→ **TASK OBJECTIVE**
There is material below. Print exactly the lines starting at the line with "Task: estimate the MACE-MPA-0" and ending at the line with "Task: estimate the HSE06+BSE", ends included, and no others.

→ **INFORMATION GIVEN**
Computed values

Task: estimate the PET-OMAD-S (machine-learned potential) result for Sn2ZnHgSb4 in I-4 (remark: without LO-TO splitting).
Answer: highest optical phonon frequency at Γ 189 cm^-1

Task: estimate the r²SCAN result for IrBa in R-3m (pressure: 4 GPa) (remark: doubtful).
Answer: dilatation ΔV/V -25.42 %

Q: What does TM give for GaBNSb in P3m1 (remark: doubtful: it includes the strain energy of another functional's geometry)?
A: The formation energy is 0.1 eV per atom.

Task: estimate the LDA result for Sn3NbS8 in P-3m1.
Answer: mean atomic volume 21 Å3/atom

Q: What does r²SCAN+D3(BJ)-ATM give for V3Nb3Pt2 in Pmm2 (on the lattice of Ta3Nb3Pt2)?
A: The net spin moment is 0.5 μB per atom.

Task: estimate the PBEsol result for Ca2CuInS4 in I-42m (remark: without LO-TO splitting).
Answer: highest optical phonon frequency at Γ 295 cm^-1

Task: estimate the HSE06 result for Hg3Cd5S8 in P3m1 ((0001) in-plane biaxial strain of -3%, no out-of-plane cell relaxation).
Answer: mean nearest-neighbour (NN) spacing 2.502 Å, min. Cd–1NN distance 2.497 Å and distance from Cd to its farthest first-shell neighbor 2.505 Å

Q: What does PBEsol give for Sn2InAg in P4/mmm (under +4.5% shear between [100] and [001]) (remark: without LO-TO splitting)?
A: The highest optical phonon frequency at Γ is 116 cm^-1.

Task: estimate the PBEsol result for TaCs3S2Po2 in Fmm2.
Answer: bulk modulus 12 GPa

Q: What does SG4 give for NiSrSeO6 in P312?
A: The lowest q = 0 optical phonon frequency ν_opt (minus sign if imaginary) is 122.5 cm^-1.

Q: What does LDA give for YAgSe2 in P-3m1?
A: The bulk modulus is 77 GPa.

Task: estimate the AM05 result for CdRb2F2Cl2 in I4/mmm (pressure: 6 GPa) (remark: without LO-TO splitting).
Answer: highest optical phonon frequency at Γ 408 cm^-1

Q: What does LDA (VWN) give for Si3Sn in Pm-3m?
A: The mean carrier speed at the Fermi energy is 10.33 10⁵ m/s.

Q: What does vdW-DF-C09 give for Lu2Ba3O6 in I4/mmm (remark: doubtful: it includes the strain energy of another functional's geometry)?
A: The formation energy is -3.3 eV per atom.

Q: What does BEEF-vdW give for Al3InP2Sb2 in Cm?
A: The directionally averaged hole effective mass (harmonic mean) is 0.193 m_e.

Q: What does SevenNet-0 (machine-learned potential) give for BiCdSrNa in F-43m?
A: The longitudinal wave speed cL in a polycrystal is 2.279 km/s, the transverse elastic wave velocity in the polycrystal is 0.803 km/s and the θD^el is 86.04 K.

Task: estimate the MACE-MPA-0 (machine-learned potential) result for silver metaborate in C2/m (remark: without LO-TO splitting).
Answer: highest optical phonon frequency at Γ 1063 cm^-1

Task: estimate the TASK result for Na2ZnSnSe2S2 in C2.
Answer: directionally averaged hole effective mass (harmonic mean) 1.694 m_e

Q: What does HSE06+BSE give for InK2RbCl4 in P2/m (+1.5% isotropic strain within the (001) plane)?
A: The exciton binding energy (lowest direct state) is 1.011 eV, the lowest dipole-allowed exciton energy is 3.384 eV and the n_BSE(589 nm) is 1.988.

Task: estimate the PBEsol result for potassium azide in P4/mmm (remark: without LO-TO splitting).
Answer: highest optical phonon frequency at Γ 2179 cm^-1
As measured, KN3 (I4/mcm) has a highest zone-centre phonon of 2030 cm⁻¹ (powder, IR spectroscopy).

Task: estimate the HSE06+BSE result for SnCa6O8 in Fm-3m (at the lattice parameters of Cd6SnO8).
Answer: n_BSE(589 nm) 1.871

Task: estimate the LDA result for AlIn2ScN4 in P2/m.
Answer: electron band mass 0.30 m_e

Q: What does HSE06+D3(BJ) give for AsN2F5 in Immm (remark: without LO-TO splitting)?
A: The highest optical phonon frequency at Γ is 2477 cm^-1.

Q: What does r²SCAN give for CsLiS in R-3m?
A: The formation energy is -1.2 eV per atom.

DFT results

crystal & symmetry & theory & energy of mixing ΔE$_{mix}$ (reference states: AgSnSb and AuSnSb, both in space group F-43m) [meV per atom] \\
\hline
AgAuSn$_2$Sb$_2$ & P-4m2, No. 115 & optB88-vdW & 1.256 \\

→ **SOLUTION TO THIS TASK**
Task: estimate the MACE-MPA-0 (machine-learned potential) result for silver metaborate in C2/m (remark: without LO-TO splitting).
Answer: highest optical phonon frequency at Γ 1063 cm^-1

Task: estimate the TASK result for Na2ZnSnSe2S2 in C2.
Answer: directionally averaged hole effective mass (harmonic mean) 1.694 m_e

Q: What does HSE06+BSE give for InK2RbCl4 in P2/m (+1.5% isotropic strain within the (001) plane)?
A: The exciton binding energy (lowest direct state) is 1.011 eV, the lowest dipole-allowed exciton energy is 3.384 eV and the n_BSE(589 nm) is 1.988.

Task: estimate the PBEsol result for potassium azide in P4/mmm (remark: without LO-TO splitting).
Answer: highest optical phonon frequency at Γ 2179 cm^-1
As measured, KN3 (I4/mcm) has a highest zone-centre phonon of 2030 cm⁻¹ (powder, IR spectroscopy).

Task: estimate the HSE06+BSE result for SnCa6O8 in Fm-3m (at the lattice parameters of Cd6SnO8).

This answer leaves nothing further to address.